Voyage expenses in the six months ended June 30, 2023, decreased by $8.3 million to $65.6 million, or 11.18%, compared to $73.9 million in the same period ended June 30, 2022, mainly as a result of a decrease in
bunker expenditure of $3.4 million and a decrease of port charges of $6.0 million, offset by an increase in commissions of $3.2 million.
Operating Expenses in the six months ended June 30, 2023, decreased by $3.5 million to $29.9 million, or 10.50%, compared to $33.4 million in the same period ended June 30, 2022. The decrease is mainly as a result of
less Vessel Calendar Days in 2023 compared to the same period in 2022. In cooperation with our technical managers we maintain our focus on keeping the fleet in top technical condition whilst keeping costs low.

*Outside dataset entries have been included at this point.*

Computed values

| Formula | Symmetry | System | Method | Remark | γ_surf [J/m^2] |
|---|---|---|---|---|---|
| CsN2O6 | C2/c, #15 | (20-1) face | DFT (r2SCAN) | - | 0.1 |
| ZnCd4Te5 | I-4, #82 | (211) face | DFT (r2SCAN) | - | 0.4 |
| NiAs-type TiAs | P63/mmc, #194 | (10-10) face | r2SCAN+rVV10 | - | 1.5 |
| α-MoMnO4 | - | (110) face | DFT (r2SCAN) | - | 0.3 |
| Ni6HfGe4 | P-6m2, #187 | (21-31) face, spin polarisation off | DFT (r2SCAN) | - | 1.7 |
| Ga9Ag2Ca3 | Pmmn, #59 | (010) face | DFT (r2SCAN) | - | 0.9 |
| Y11Ir4Tl9 | Cmmm | (130) surface | DFT (r2SCAN) | - | 1.1 |
| KCuIn2Se4 | Cmcm | (001) surface | r2SCAN+rVV10 | perhaps lowered by a distortion | 0.5 |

Calculated properties

When the point defect V_Si[0] (3-fold site) in tetragonal Si5C3 in I-42m (40-atom cell, C-rich) is calculated with PBEsol+D3(BJ) (remark: doubtful: it includes the strain energy of another functional's geometry), the formation energy is 2.61 eV.

When the point defect V_Si[0] (site 2 of 2) in orthorhombic Sn3Si2 in Imma (30-atom cell, Sn-rich) is calculated with DFT-HSE06 (remark: doubtful: it includes the strain energy of another functional's geometry), the formation energy is 2.78 eV.

We ran DFT-HSE06 on the point defect V_O[0] in cubic Ca6Sn2O in Fm-3m (36-atom cell, from the pure elements) (remark: doubtful: it includes the strain energy of another functional's geometry) and found that its formation energy is 6.51 eV.

We ran DFT (LDA) on the point defect Y_Sc[0] in tetragonal YScAs2O8 in I-4m2 (48-atom cell, from the pure elements) (remark: doubtful: it includes the strain energy of another functional's geometry) and found that its formation energy is -1.09 eV.

When the point defect N_i[0] in rhombohedral Y8GaTe4S3 in R-3m (32-atom cell, from the pure elements) is calculated with OFR2 (remark: doubtful: it includes the strain energy of another functional's geometry), the formation energy is -1.31 eV.

We ran DFT (LDA) on the point defect Mg_Cd[0] in orthorhombic MgCdZn2O4 in Cmmm (32-atom cell, from the pure elements) (remark: doubtful: it includes the strain energy of another functional's geometry) and found that its formation energy is -3.61 eV.

When the point defect V_Rh[0] (site 4 of 4) in tetragonal Ir2Rh9Pt in P4/mmm (48-atom cell, from the pure elements) is calculated with BLYP (remark: doubtful: it includes the strain energy of another functional's geometry), the formation energy is 0.37 eV.

When a neutral O interstitial in Ti3VO8 in Immm (36-atom cell, from the pure elements) is calculated with optB88-vdW (remark: doubtful: it includes the strain energy of another functional's geometry), the formation energy is 0.58 eV.

When the point defect V_Ba[0] in tetragonal Ba3Pd4Au4 in I-42m (33-atom cell, from the pure elements) is calculated with DFT-r2SCAN, the formation energy is 3.38 eV.

When a neutral Ta-on-V antisite in Ta4V3 in P6/mmm (28-atom cell, V-rich) is calculated with DFT-PBEsol, the formation energy is 0.43 eV.

When the point defect V_Ge[0] (site 1 of 2) in monoclinic TiGe3O8 in P2/m (48-atom cell, from the pure elements) is calculated with DFT (LDA) (remark: doubtful: it includes the strain energy of another functional's geometry), the formation energy is 12.28 eV.

We ran r2SCAN+D3(BJ)-ATM on the point defect Sn_Ti[0] (site 2 of 2) in monoclinic ZrTi2SnS8 in P2/m (24-atom cell, from the pure elements) and found that its formation energy is 3.37 eV.

We ran DFT-r2SCAN on the point defect Sr_i[0] in trigonal SrIrRhO6 in P312 (27-atom cell, from the pure elements) and found that its formation energy is -3.20 eV.

We ran DFT-r2SCAN on the point defect V_Si[0] (site 2 of 4) in hexagonal Sr4Zn2AlSi5 in P-6m2 (36-atom cell, from the pure elements) and found that its formation energy is -0.28 eV.

When a neutral Ni vacancy (site 1 of 4) in ZrNi8Zn3 in P3m1 (36-atom cell, from the pure elements) is calculated with DFT-HSE06 (remark: doubtful: it includes the strain energy of another functional's geometry), the formation energy is 1.07 eV.

When the point defect V_Cr[0] in orthorhombic CrIr5 in Amm2 (36-atom cell, Cr-rich) is calculated with PET-OMat-S (machine-learned potential), the formation energy is 2.56 eV.

When the point defect Ge_Mn[0] (site 3 of 3) in tetragonal La2Mn3ZnGe4 in P-4m2 (30-atom cell, from the pure elements) is calculated with DFT-r2SCAN (remark: doubtful), the formation energy is 1.68 eV.

We ran MACE-MPA-0 (machine-learned potential) on the point defect V_Si[0] (site 2 of 3) in hexagonal SiGe in P63mc (36-atom cell, Ge-rich) and found that its formation energy is 2.72 eV.

We ran DFT-HSE06 on the point defect Ni_Ga[0] in cubic Fe6NiGaN2 in Fm-3m (40-atom cell, from the pure elements) (remark: doubtful: it includes the strain energy of another functional's geometry) and found that its formation energy is -0.79 eV.

We ran DFT-PBEsol on a neutral Pd-on-Sc antisite in ScPd2In2 in P-3m1 (30-atom cell, from the pure elements) and found that its formation energy is 1.73 eV.

We ran DFT-HSE06 on the point defect V_Pt[0] (next to 12 Pt) in cubic Pt7Sn in Fm-3m (32-atom cell, Pt-rich) (remark: doubtful: it includes the strain energy of another functional's geometry) and found that its formation energy is 1.25 eV.

We ran r2SCAN+rVV10 on a neutral Ni-on-As antisite in Rb2NiAs2 in Cmcm (30-atom cell, from the pure elements) (remark: doubtful: it includes the strain energy of another functional's geometry) and found that its formation energy is 3.60 eV.

When the point defect V_Sc[0] (site 2 of 3) in monoclinic YSc3In2N6 in C2 (36-atom cell, from the pure elements) is calculated with PET-OMat-S (machine-learned potential), the formation energy is 8.45 eV.

We ran DFT-HSE06 on the point defect C_i[0] in tetragonal Co8Ni in I4/mmm (27-atom cell, Ni-rich) (remark: doubtful: it includes the strain energy of another functional's geometry) and found that its formation energy is 3.04 eV.

We ran r2SCAN+rVV10 on a neutral Ge vacancy in TiNi6Ge in P4/mmm (32-atom cell, from the pure elements) and found that its formation energy is 2.94 eV.

When the point defect H_i[0] in cubic YPd3Se4 in Pm-3n (32-atom cell, from the pure elements) is calculated with GAM, the formation energy is 1.88 eV.

When the point defect V_Cu[0] (site 1 of 5) in monoclinic pentacopper silicide in Cm (36-atom cell, Cu-rich) is calculated with r2SCAN+D3(BJ), the formation energy is 0.84 eV.

We ran optPBE-vdW on the point defect V_O[0] in tetragonal strontium copper oxychloride in I4/mmm (35-atom cell, from the pure elements) (remark: doubtful: it includes the strain energy of another functional's geometry) and found that its formation energy is 2.88 eV.

When the point defect V_Pd[0] in hexagonal Sc3Pd2In3 in P-62m (24-atom cell, from the pure elements) is calculated with DFT-r2SCAN, the formation energy is 2.08 eV.

When the point defect V_Pt[0] in tetragonal MgWPt2 in P4/mmm (32-atom cell, from the pure elements) is calculated with MS0 (remark: doubtful: it includes the strain energy of another functional's geometry), the formation energy is 3.35 eV.

We ran DFT-PBEsol on the point defect V_P[0] (next to 4 B) in orthorhombic Al2B4N3P3 in C222 (48-atom cell, from the pure elements) and found that its formation energy is 2.39 eV.

When the point defect In_i[0] in triclinic Sr8In2P in P-1 (33-atom cell, from the pure elements) is calculated with DFT-r2SCAN, the formation energy is -0.74 eV.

General and administrative expenses in the six months ended June 30, 2023, increased by $1.3 million to $10.7 million, or 14.83%, compared to $9.4 million in the same period ended June 30, 2022, mainly as a result of
increased staff cost and travel expenses.
Depreciation expense in the six months ended June 30, 2023, increased only by 0.24% compared to the six months ended June 30, 2022, and is $25.4 million in both periods presented, mainly as a result of the addition
of two newbuildings delivered in the midst of 2022 that have been depreciated for the full period in the first six months of 2023, offset by the disposal of three vessels in the first six months of 2022 that were depreciated for all or a portion of
the comparable period.
Interest expense in the six months ended June 30, 2023, increased by $4.0 million to $15.7 million, or 34.36%, compared to $11.7 million in the same period ended June 30, 2022, mainly as a result of an increase in
the floating interest rate on our financing facilities in the period, offset by a reduction in interest bearing debt due to repayments occurring from June 30, 2022 to June 30, 2023. In the first six months of 2022, we took delivery of the two 2022
Newbuildings in May and June with an associated increase of debt by $88.0 million, and we repaid $51.0 million on the 2019 Senior Secured Credit Facility. We have in the 12-months’ period following June 30, 2022, reduced our outstanding debt by
about $76 million. In addition to regular repayments, we have reduced the debt mainly as a result of extra repayments from proceeds from two vessel sales in the second half of 2022 and an Excess Cash Flow Payment in the first half of 2023 of $15.2
million. Despite this reduction in outstanding debt, the interest expense has increased in the six-month period ending June 30, 2023, compared to the same period in 2022, mainly as a result of an increase in the applicable floating interest rates
on our loans and financing arrangements.
Cash flows provided by / (used in) operating activities in the six months ended June 30, 2023, improved to $99.1 million from $(14.0) million used in operating activities for the same period ended June 30, 2022. The
change in cash flows provided by / (used in) operating activities is primarily due to increase in freight rates achieved in the first half of 2023 compared to 2022.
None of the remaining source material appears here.